Economic Indicators and Various Reports On It- GDP, FD, EODB, WIR etc

India better placed to avoid Risks of Stagflation: RBI


From UPSC perspective, the following things are important :

Prelims level: Stagflation

Mains level: Read the attached story

India’s economy is better placed than many other countries to avoid the risk of potential stagflation worldwide, said the Reserve Bank of India Deputy Governor.

Why in news?

  • Stagflation remains a risk to the US economy, and there are similarities between the situation in the 1970s and today, a/c to World Bank.
  • Surging prices for oil and food are pushing up the cost of living, and business executives are voicing concerns about the outlook for the economy.

What is Stagflation?

  • Stagflation is a stagnant growth and persistently high inflation. It, thus, describes a rather rare and curious condition of an economy.
  • Iain Macleod, a Conservative Party MP in the United Kingdom, is known to have coined the phrase during his speech on the UK economy in November 1965.

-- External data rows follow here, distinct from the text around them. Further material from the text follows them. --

Relaxed point defects in ScGa7N8 (Cm)

Each is one defect in a periodic cell, named by the atoms that it adds and removes. Nearby atoms may have rearranged, and its site needn't be the most stable one. Unless it was free, the lattice is the bulk crystal's, which may come from another functional.

Mo in place of one Ga atom (Ga27MoN32Sc4, charge +3), loosely relaxed in HSE06:
64
Lattice="-5.2125 6.4452 5.5856 5.2125 6.4452 -5.5856 -5.2211 6.4452 -5.5887" pbc="T T T"
Ga 0 11.271 -8.379
Ga -2.593 9.669 -7.553
N -0.672 9.675 -7.511
Ga -2.564 12.885 -7.446
N -0.592 12.891 -7.441
N 1.991 6.454 -5.573
Sc 0.007 9.679 -5.598
N 2.066 9.663 -5.581
Sc -5.224 12.89 -5.576
N -3.153 12.888 -5.597
N -3.215 16.126 -5.582
N -3.096 6.524 -5.534
N -3.161 9.606 -5.538
Ga -5.205 16.112 -5.549
N -0.789 7.974 -4.581
N -5.841 8.094 -4.622
Mo -2.626 8.054 -4.618
Ga 2.623 8.064 -4.636
N -5.857 11.209 -4.603
N -0.624 11.335 -4.617
Ga -2.546 11.376 -4.592
Ga -2.584 14.49 -4.635
N -5.859 14.568 -4.602
N -5.864 17.665 -4.606
N -3.247 4.817 -2.777
N 1.974 4.844 -2.777
Ga 0.019 4.852 -2.784
Ga -5.31 8.065 -2.783
N -3.214 8.065 -2.847
N 1.972 8.05 -2.794
Ga -5.202 11.252 -2.797
N -3.241 11.274 -2.784
Ga 0.017 11.307 -2.795
Ga -5.191 14.531 -2.801
N -3.24 14.518 -2.789
Ga 0.036 8.047 -2.692
Ga -7.743 12.902 -1.964
Ga -2.564 3.205 -1.857
N -0.588 3.226 -1.858
N -0.676 6.451 -1.939
Ga -7.837 9.679 -1.876
N -5.888 9.668 -1.939
N -0.589 9.678 -1.856
N -5.81 12.897 -1.858
Ga -2.625 12.912 -1.88
N -0.682 12.888 -1.94
Ga -2.597 6.368 -1.826
Ga -2.529 9.755 -1.811
Ga -0.086 3.225 0.011
N -3.205 6.449 0.009
Ga -5.194 6.457 0.02
Sc -5.223 9.655 -0.001
N -3.152 9.669 -0.007
Ga -5.171 12.816 -0.027
Sc -0.033 12.862 -0.024
Ga -2.576 8.073 0.937
Ga -2.588 4.82 0.956
N -5.857 7.99 0.981
Ga -7.773 11.207 1.006
Ga -2.588 11.269 0.956
N -5.859 11.355 0.983
N -3.236 4.859 2.815
Ga -5.213 8.039 2.79
N -3.243 8.048 2.799

Mo in place of one Ga atom (Ga27MoN32Sc4, charge +2, atomic moments summing to 0.9 μB), relaxed in HSE06:
64
Lattice="-5.2125 6.4452 5.5856 5.2125 6.4452 -5.5856 -5.2211 6.4452 -5.5887" pbc="T T T"
Ga -0.001 11.269 -8.377
Ga -2.609 9.676 -7.522
N -0.68 9.672 -7.514
Ga -2.627 16.118 -7.463
Ga -2.567 12.89 -7.443
N -0.6 12.887 -7.438
N -3.078 6.476 -5.556
N 1.999 6.453 -5.57
Sc 0.01 9.672 -5.6
N 2.074 9.66 -5.58
N -3.156 12.897 -5.592
Ga -5.205 16.108 -5.556
N -3.214 16.118 -5.58
N -3.204 9.669 -5.543
N -0.723 7.968 -4.601
N -5.824 8.09 -4.623
Mo -2.632 8.061 -4.635
Ga 2.638 8.062 -4.635
N -5.859 11.213 -4.605
N -0.629 11.332 -4.612
Ga -2.56 11.357 -4.604
Ga -2.587 14.491 -4.631
N -5.861 14.567 -4.601
N -5.861 17.663 -4.607
N -3.248 4.823 -2.775
N 1.971 4.848 -2.775
Ga 0.012 4.852 -2.786
N 1.975 8.047 -2.795
Ga -5.272 8.064 -2.777
N -3.249 8.092 -2.803
Ga -5.201 11.252 -2.796
N -3.239 11.275 -2.778
Ga 0.012 11.299 -2.794
Ga -5.198 14.526 -2.797
N -3.243 14.519 -2.784
Ga 0.023 8.036 -2.742
Ga -2.564 3.213 -1.857
N -0.595 3.225 -1.862
N -0.683 6.448 -1.938
N -5.895 9.667 -1.94
N -0.586 9.67 -1.858
Ga -7.751 12.894 -1.938
N -5.808 12.891 -1.862
Ga -2.624 12.906 -1.875
N -0.679 12.887 -1.936
Ga -2.611 6.402 -1.839
Ga -2.536 9.725 -1.821
Ga -0.053 3.23 0.007
N -3.209 6.45 0.012
Sc -0.005 6.448 0.006
Ga -5.199 6.45 0.023
Sc -5.221 9.657 -0.005
N -3.151 9.671 0.001
Ga -5.175 12.841 -0.014
Sc -0.008 12.859 -0.023
Ga -2.581 8.075 0.948
Ga -2.585 4.82 0.955
N -5.856 7.99 0.982
Ga -7.776 11.224 0.993
N -5.851 11.346 0.981
Ga -2.587 11.27 0.957
N -3.238 4.855 2.81
Ga -5.212 8.039 2.793
N -3.243 8.049 2.808

Mo in place of one Ga atom (Ga27MoN32Sc4, charge +1, atomic moments summing to 1.8 μB), relaxed in HSE06:
64
Lattice="-5.2125 6.4452 5.5856 5.2125 6.4452 -5.5856 -5.2211 6.4452 -5.5887" pbc="T T T"
Ga 0.007 11.265 -8.375
Ga -2.612 9.683 -7.51
N -0.674 9.669 -7.516
Ga -2.63 16.115 -7.463
Ga -2.568 12.892 -7.446
N -0.602 12.883 -7.435
N 2.012 6.454 -5.574
N -3.229 9.72 -5.603
Sc 0.008 9.66 -5.59
N 2.081 9.657 -5.584
N -3.153 12.904 -5.592
Ga -5.202 16.108 -5.556
N -3.212 16.11 -5.578
N -0.692 7.975 -4.602
N -5.801 8.11 -4.61
Mo -2.684 8.082 -4.627
Ga 2.654 8.064 -4.635
N -5.864 11.221 -4.603
Ga -2.571 11.342 -4.623
N -0.635 11.331 -4.612
Ga -2.583 14.493 -4.632
N -5.861 14.566 -4.602
N -5.859 17.657 -4.602
N -3.241 4.823 -2.781
Ga 0.012 4.852 -2.792
N 1.973 4.855 -2.786
Ga 0.015 8.039 -2.772
N 1.98 8.046 -2.797
Ga -5.245 8.067 -2.76
Ga -5.203 11.256 -2.794
N -3.237 11.266 -2.783
Ga 0.01 11.296 -2.793
Ga -5.202 14.52 -2.794
N -3.242 14.516 -2.786
N -3.25 8.071 -2.727
Ga -2.564 3.216 -1.863
N -0.598 3.224 -1.867
N -0.673 6.445 -1.936
N -5.899 9.672 -1.935
N -0.586 9.669 -1.852
Ga -7.758 12.881 -1.905
N -5.802 12.888 -1.862
Ga -2.625 12.899 -1.879
N -0.681 12.888 -1.946
Ga -2.61 6.413 -1.838
Ga -2.543 9.703 -1.82
Ga -0.028 3.247 0.002
Ga -5.197 6.444 0.025
N -3.208 6.442 0.023
Sc -0.003 6.45 0.003
Sc -5.217 9.662 -0.003
N -3.147 9.673 0.011
N -8.346 12.868 -0.016
Ga -5.19 12.87 0.008
Sc -0.014 12.863 -0.021
Ga -2.586 4.817 0.958
N -5.851 7.99 0.98
Ga -2.582 8.07 0.956
Ga -7.784 11.252 0.965
N -5.849 11.341 0.979
Ga -2.583 11.273 0.956
N -3.241 4.844 2.804
Ga -5.204 8.038 2.794
N -3.237 8.045 2.81

Mo in place of one Ga atom (Ga27MoN32Sc4, atomic moments summing to 0.9 μB), relaxed in HSE06:
64
Lattice="-5.2125 6.4452 5.5856 5.2125 6.4452 -5.5856 -5.2211 6.4452 -5.5887" pbc="T T T"
Ga 0.014 11.267 -8.377
Ga -2.605 9.684 -7.514
N -0.665 9.668 -7.52
Ga -2.641 16.109 -7.465
Ga -2.578 12.892 -7.447
N -0.613 12.877 -7.428
Ga -0.017 6.439 -5.568
Sc -5.123 6.464 -5.583
N 2.001 6.46 -5.574
Sc -0.033 9.621 -5.567
N 2.058 9.655 -5.591
N -3.259 9.771 -5.643
Sc -5.219 12.903 -5.588
N -3.15 12.905 -5.587
Ga -5.193 16.125 -5.558
N -3.207 16.092 -5.577
N -0.758 7.954 -4.617
N -5.81 8.149 -4.587
Mo -2.871 8.125 -4.608
Ga 2.654 8.066 -4.637
N -5.874 11.234 -4.607
Ga -2.566 11.334 -4.627
N -0.631 11.331 -4.604
Ga -2.573 14.49 -4.632
N -5.854 14.575 -4.605
N -5.838 17.683 -4.609
N -3.232 4.823 -2.79
Ga 0.021 4.846 -2.794
N 1.983 4.857 -2.796
Ga -0.024 8.036 -2.818
N 1.964 8.042 -2.802
Ga -5.197 11.253 -2.799
N -3.23 11.261 -2.782
Ga 0.012 11.301 -2.78
Ga -5.191 14.517 -2.795
N -3.231 14.51 -2.788
Ga -5.25 8.071 -2.741
N -3.279 8.062 -2.66
Ga -2.573 3.217 -1.865
N -0.608 3.223 -1.872
N -0.666 6.439 -1.934
N -5.91 9.682 -1.926
N -0.581 9.666 -1.851
Ga -7.737 12.862 -1.9
N -5.78 12.884 -1.883
Ga -2.61 12.896 -1.862
N -0.665 12.891 -1.919
Ga -2.605 6.413 -1.839
Ga -2.534 9.691 -1.822
N -8.285 12.789 -0.064
Ga -0.033 3.264 -0.005
Ga -5.193 6.434 0.027
N -3.205 6.438 0.028
Sc -5.194 9.654 -0.006
N -3.126 9.683 0.019
Ga -7.759 11.251 0.946
Ga -2.562 11.295 0.947
Ga -2.597 4.808 0.953
N -5.84 7.985 0.984
Ga -2.575 8.071 0.958
N -5.821 11.313 0.983
N -3.242 4.833 2.791
Ga -5.198 8.033 2.803
N -3.228 8.039 2.81

Mo in place of one Ga atom (Ga27MoN32Sc4, charge -1), relaxed in HSE06:
64
Lattice="-5.2125 6.4452 5.5856 5.2125 6.4452 -5.5856 -5.2211 6.4452 -5.5887" pbc="T T T"
Ga 0.015 11.274 -8.369
Ga -2.615 9.692 -7.477
N -0.671 9.668 -7.516
Ga -2.643 16.109 -7.456
Ga -2.58 12.896 -7.435
N -0.618 12.876 -7.414
Sc -5.099 6.486 -5.559
N 2.003 6.464 -5.561
Sc -0.075 9.602 -5.551
N 2.032 9.655 -5.584
N -3.284 9.822 -5.639
Sc -5.218 12.898 -5.578
N -3.148 12.914 -5.572
N -3.206 16.079 -5.564
Ga -0.024 6.446 -5.549
Ga -5.192 16.131 -5.548
Mo -2.991 8.044 -4.65
N -0.761 7.941 -4.604
Ga 2.653 8.075 -4.624
N -5.825 8.178 -4.565
N -5.889 11.244 -4.594
Ga -2.572 11.325 -4.621
N -0.634 11.332 -4.586
Ga -2.569 14.489 -4.618
N -5.853 14.575 -4.599
N -5.838 17.682 -4.594
N -3.23 4.828 -2.779
Ga 0.018 4.845 -2.781
N 1.98 4.863 -2.786
Ga -0.039 8.027 -2.821
N 1.959 8.042 -2.789
Ga -5.199 11.253 -2.791
N -3.229 11.268 -2.767
Ga 0.012 11.306 -2.765
Ga -5.195 14.52 -2.785
N -3.234 14.513 -2.776
Ga -5.225 8.072 -2.736
N -3.289 8.087 -2.612
N -0.618 3.223 -1.865
N -0.672 6.434 -1.918
N -5.917 9.692 -1.91
Ga -7.732 12.854 -1.901
N -5.773 12.886 -1.875
N -0.668 12.895 -1.91
Ga -2.581 3.222 -1.848
Ga -2.616 6.44 -1.839
Ga -2.532 9.684 -1.816
N -0.575 9.668 -1.839
Ga -2.608 12.897 -1.848
N -8.281 12.717 -0.096
Ga -0.011 3.268 0.004
Ga -5.197 6.429 0.039
N -3.21 6.44 0.04
Sc -5.183 9.648 -0.003
N -3.118 9.692 0.036
Ga -2.607 4.804 0.954
N -5.836 7.986 0.997
Ga -2.574 8.075 0.969
Ga -7.753 11.236 0.955
N -5.812 11.3 0.993
Ga -2.557 11.302 0.961
N -3.244 4.827 2.788
Ga -5.194 8.034 2.824
N -3.224 8.043 2.821

Mn in place of one Sc atom (Ga28MnN32Sc3, charge +4), loosely relaxed in r2SCAN:
64
Lattice="-5.2125 6.4452 5.5856 5.2125 6.4452 -5.5856 -5.2211 6.4452 -5.5887" pbc="T T T"
Ga 0.039 11.316 -8.336
N -0.665 9.717 -7.576
Ga -2.606 9.689 -7.484
Ga -2.605 16.091 -7.485
Ga -2.576 12.89 -7.436
N -0.604 12.89 -7.421
Mn -5.191 6.444 -5.583
Ga -0.033 6.445 -5.587
N 1.943 6.446 -5.577
N 2.079 9.642 -5.578
Ga -5.153 9.689 -5.627
N -3.195 9.676 -5.59
Sc -0.02 9.69 -5.6
N -3.171 12.89 -5.588
Ga -5.152 16.091 -5.627
N -3.194 16.104 -5.59
N -5.758 7.867 -4.757
N -5.76 17.913 -4.757
Ga 2.56 8.03 -4.655
N -0.689 7.991 -4.637
Ga -2.603 8.121 -4.596
N -5.845 11.145 -4.605
Ga -2.585 11.318 -4.618
Ga -2.584 14.462 -4.618
N -5.845 14.635 -4.606
N -0.632 11.369 -4.54
N -3.241 4.827 -2.782
Ga 0.015 4.865 -2.816
N 1.992 4.854 -2.805
Ga -5.173 8.018 -2.751
Ga 0.015 8.024 -2.816
N 1.993 8.035 -2.805
N -3.24 8.064 -2.782
Ga -5.194 11.248 -2.79
Ga 0.055 11.236 -2.77
N -3.217 11.28 -2.766
Ga -5.195 14.533 -2.79
N -3.217 14.5 -2.766
N -5.877 9.618 -1.99
Ga -7.786 12.89 -1.958
Ga -2.559 3.213 -1.853
N -0.596 3.228 -1.858
Ga -2.592 6.445 -1.87
N -0.655 6.445 -1.944
Ga -2.558 9.677 -1.853
N -0.596 9.662 -1.858
N -5.85 12.89 -1.87
Ga -2.687 12.89 -1.83
N -0.557 12.89 -1.63
N -3.173 6.445 0.015
Sc -0.024 6.444 0.011
Sc -5.232 9.646 -0.014
N -3.134 9.693 0.007
N -8.672 12.89 -0.004
Ga -5.164 6.445 0.054
Ga -2.568 4.806 0.942
Ga -2.569 8.083 0.941
N -5.903 11.344 0.948
Ga -2.654 11.306 0.93
N -5.845 7.966 1.045
Ga -7.817 11.215 0.989
N -3.227 4.837 2.809
Ga -5.158 8.1 2.815
N -3.227 8.053 2.809

Mn in place of one Sc atom (Ga28MnN32Sc3, charge +2, atomic moments summing to 1.9 μB), relaxed in r2SCAN:
64
Lattice="-5.2125 6.4452 5.5856 5.2125 6.4452 -5.5856 -5.2211 6.4452 -5.5887" pbc="T T T"
Ga 0.034 11.313 -8.367
N -0.665 9.713 -7.566
Ga -2.61 9.686 -7.48
Ga -2.61 16.094 -7.48
Ga -2.574 12.89 -7.439
N -0.6 12.89 -7.422
Mn -5.204 6.445 -5.589
Ga -0.012 6.445 -5.584
N 1.959 6.445 -5.579
N 2.073 9.645 -5.58
Ga -5.164 9.663 -5.611
N -3.194 9.676 -5.588
Sc -0.02 9.686 -5.594
N -3.168 12.89 -5.589
Ga -5.164 16.117 -5.611
N -3.194 16.105 -5.588
N -5.779 7.927 -4.722
Ga 2.605 8.032 -4.657
N -5.779 17.853 -4.722
N -0.685 7.988 -4.636
Ga -2.617 8.076 -4.621
N -5.845 11.156 -4.607
Ga -2.587 11.307 -4.623
Ga -2.586 14.473 -4.623
N -5.845 14.624 -4.608
N -0.634 11.365 -4.547
N -3.237 4.825 -2.782
Ga 0.012 4.858 -2.814
N 1.99 4.853 -2.808
Ga -5.178 8.023 -2.781
Ga 0.012 8.032 -2.814
N 1.99 8.037 -2.808
N -3.237 8.065 -2.782
Ga -5.198 11.251 -2.788
N -3.223 11.28 -2.767
Ga 0.041 11.263 -2.753
Ga -5.199 14.529 -2.788
N -3.223 14.501 -2.767
N -5.877 9.622 -1.981
Ga -2.56 3.221 -1.856
N -0.593 3.232 -1.859
Ga -2.598 6.445 -1.872
N -0.656 6.445 -1.945
Ga -2.559 9.669 -1.856
N -0.593 9.658 -1.86
Ga -7.808 12.89 -1.904
N -5.849 12.89 -1.864
Ga -2.644 12.89 -1.836
N -0.591 12.89 -1.708
Ga -5.173 6.445 0.048
N -3.179 6.445 0.016
Sc -0.022 6.445 0.006
Sc -5.232 9.649 -0.008
N -3.139 9.69 0.005
N -8.589 12.89 -0.005
N -5.898 11.347 0.95
Ga -2.608 11.303 0.928
Ga -2.573 4.806 0.952
N -5.846 7.97 1.039
Ga -2.573 8.083 0.952
Ga -7.83 11.259 0.964
N -3.229 4.836 2.809
Ga -5.171 8.072 2.833
N -3.229 8.053 2.808

Mn in place of one Sc atom (Ga28MnN32Sc3, charge -2, atomic moments summing to 3.9 μB), relaxed in r2SCAN:
64
Lattice="-5.2125 6.4452 5.5856 5.2125 6.4452 -5.5856 -5.2211 6.4452 -5.5887" pbc="T T T"
Ga 0.002 11.276 -8.404
Ga -2.626 9.668 -7.466
N -0.68 9.67 -7.527
Ga -2.626 16.112 -7.466
Ga -2.564 12.89 -7.448
N -0.599 12.89 -7.436
Ga 0.005 6.445 -5.57
N 1.977 6.445 -5.573
Ga -5.199 9.635 -5.567
N -3.206 9.669 -5.576
Sc 0.002 9.671 -5.594
N 2.066 9.665 -5.588
N -3.154 12.89 -5.587
Ga -5.198 16.146 -5.567
N -3.205 16.111 -5.576
Ga -2.595 8.033 -4.642
N -0.641 8 -4.607
Ga 2.656 8.05 -4.645
N -5.856 8.107 -4.616
N -5.853 11.211 -4.615
Ga -2.585 11.29 -4.63
N -0.638 11.343 -4.604
Ga -2.585 14.49 -4.63
N -5.853 14.569 -4.615
N -5.856 17.673 -4.616
N -3.245 4.82 -2.786
Ga 0.015 4.844 -2.793
N 1.975 4.848 -2.786
Ga 0.015 8.046 -2.793
N 1.975 8.042 -2.786
Ga -5.211 8.058 -2.818
N -3.245 8.07 -2.786
Ga -5.203 11.264 -2.793
N -3.241 11.268 -2.78
Ga 0.007 11.312 -2.762
Ga -5.203 14.517 -2.794
N -3.242 14.512 -2.781
Ga -2.561 3.224 -1.861
N -0.596 3.225 -1.856
Ga -2.626 6.445 -1.885
N -0.677 6.445 -1.943
N -5.892 9.666 -1.942
Ga -2.56 9.666 -1.861
N -0.595 9.665 -1.855
Ga -7.788 12.89 -1.851
N -5.814 12.89 -1.866
Ga -2.6 12.89 -1.853
N -0.677 12.89 -1.922
Ga -5.19 6.445 0.021
N -3.198 6.445 0.01
Sc 0.001 6.445 -0.007
Sc -5.21 9.664 -0.008
N -3.146 9.671 -0.003
Mn -10.368 12.89 -0.012
N -8.324 12.89 -0.005
Ga -7.808 11.302 0.944
Ga -2.556 11.286 0.941
Ga -2.579 4.815 0.955
N -5.85 7.992 0.982
Ga -2.579 8.074 0.955
N -5.853 11.334 0.978
N -3.239 4.846 2.801
Ga -5.206 8.023 2.823
N -3.239 8.044 2.801

Mn in place of one Sc atom (Ga28MnN32Sc3, charge -1, atomic moments summing to 4.6 μB), relaxed in r2SCAN:
64
Lattice="-5.2125 6.4452 5.5856 5.2125 6.4452 -5.5856 -5.2211 6.4452 -5.5887" pbc="T T T"
Ga 0.001 11.274 -8.405
Ga -2.623 9.668 -7.466
N -0.678 9.669 -7.527
Ga -2.623 16.112 -7.466
Ga -2.562 12.89 -7.447
N -0.596 12.89 -7.437
Ga 0.002 6.445 -5.568
N 1.975 6.445 -5.575
Ga -5.203 9.635 -5.565
N -3.208 9.67 -5.578
Sc -0.004 9.671 -5.592
N 2.066 9.665 -5.59
N -3.153 12.89 -5.588
Ga -5.203 16.145 -5.565
N -3.208 16.111 -5.578
Ga -2.595 8.032 -4.643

What happens in Stagflation?

  • Typically, rising inflation happens when an economy is booming — people are earning lots of money, demanding lots of goods and services and as a result, prices keep going up.
  • When the demand is down and the economy is in the doldrums, by the reverse logic, prices tend to stagnate (or even fall).
  • But stagflation is a condition where an economy experiences the worst of both worlds — the growth rate is largely stagnant (along with rising unemployment) and inflation is not only high but persistently so.

Possible reasons behind

  • Volatility due to war: Global economic conditions continued to deteriorate as commodity prices and financial market volatility have led to heightened uncertainty.
  • Monetary tightening: In advanced economies, the war against inflation would entail significant monetary tightening, complicating the growth-inflation outlook.
  • Global slowdown: Emerging market economies grapple with the global trade slowdown, capital outflows and imported inflation.

Why is it so unpopular?

  • The combination of slow growth and inflation is unusual, because inflation typically rises and falls with the pace of growth.
  • The high inflation leaves less scope for policymakers to address growth shortfalls with lower interest rates and higher public spending.

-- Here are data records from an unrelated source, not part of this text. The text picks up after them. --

Relaxed structures: BaSrMgReO6

A uniaxial stress strained BaSrMgReO6 along [001]. Positive strain is tensile. The atoms and the rest of the lattice relaxed, so that the only stress is the imposed one.

BaSrMgReO6 (F-43m), -1.5% uniaxial strain along [001], spin-polarized, relaxed in PBE (VASP):
{"group": "I-4m2", "cell": {"a": 5.74, "c": 7.959}, "sites": [["Ba", "2d", 0, 0.5, 0.75], ["Mg", "2b", 0, 0, 0.5], ["O", "4e", 0, 0, 0.2425], ["O", "8g", 0.2403, 0.2403, 0], ["Re", "2a", 0, 0, 0], ["Sr", "2c", 0, 0.5, 0.25]]}

BaSrMgReO6 (F-43m), -0.75% uniaxial strain along [001], spin-polarized, relaxed in PBE (VASP):
{"group": "I-4m2", "cell": {"a": 5.726, "c": 8.019}, "sites": [["Ba", "2d", 0, 0.5, 0.75], ["Mg", "2b", 0, 0, 0.5], ["O", "4e", 0, 0, 0.2416], ["O", "8g", 0.2405, 0.2405, 0], ["Re", "2a", 0, 0, 0], ["Sr", "2c", 0, 0.5, 0.25]]}

BaSrMgReO6 (F-43m), +0.75% uniaxial strain along [001], spin-polarized, relaxed in PBE (VASP):
{"group": "I-4m2", "cell": {"a": 5.701, "c": 8.14}, "sites": [["Ba", "2c", 0, 0.5, 0.25], ["Mg", "2b", 0, 0, 0.5], ["O", "4e", 0, 0, 0.2398], ["O", "8g", 0.241, 0.241, 0], ["Re", "2a", 0, 0, 0], ["Sr", "2d", 0, 0.5, 0.75]]}

BaSrMgReO6 (F-43m), +1.5% uniaxial strain along [001], spin-polarized, relaxed in PBE (VASP):
{"group": "I-4m2", "cell": {"a": 5.689, "c": 8.201}, "sites": [["Ba", "2c", 0, 0.5, 0.25], ["Mg", "2b", 0, 0, 0.5], ["O", "4e", 0, 0, 0.2388], ["O", "8g", 0.2413, 0.2413, 0], ["Re", "2a", 0, 0, 0], ["Sr", "2d", 0, 0.5, 0.75]]}

BaSrMgReO6 (F-43m), +1.5% uniaxial strain along [001], other dimensions held, spin-polarized, relaxed in PBE (VASP):
{"group": "I-4m2", "cell": {"a": 5.713, "c": 8.201}, "sites": [["Ba", "2c", 0, 0.5, 0.25], ["Mg", "2b", 0, 0, 0.5], ["O", "4e", 0, 0, 0.2388], ["O", "8g", 0.2407, 0.2407, 0], ["Re", "2a", 0, 0, 0], ["Sr", "2d", 0, 0.5, 0.75]]}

Back2Basics: Inflation and its impact

  • Depression: It is Economic depression is a sustained, long-term downturn in economic
  • Deflation: It is the general fall in the price level over a period of time.
  • Disinflation: It is the fall in the rate of inflation or a slower rate of inflation. Example: a fall in the inflation rate from 8% to 6%.
  • Reflation: It is the act of stimulating the economy by increasing the money supply or by reducing taxes, seeking to bring the economy back up to the long-term trend, following a dip in the business cycle. It is the opposite of disinflation.
  • Skewflation: It is the skewed rise in the price of some items while remaining item prices remain the same. E.g. Seasonal rise in the price of onions.
  • Stagflation: The situation of rising prices along with falling growth and employment, is called stagflation. Inflation is accompanied by an economic recession.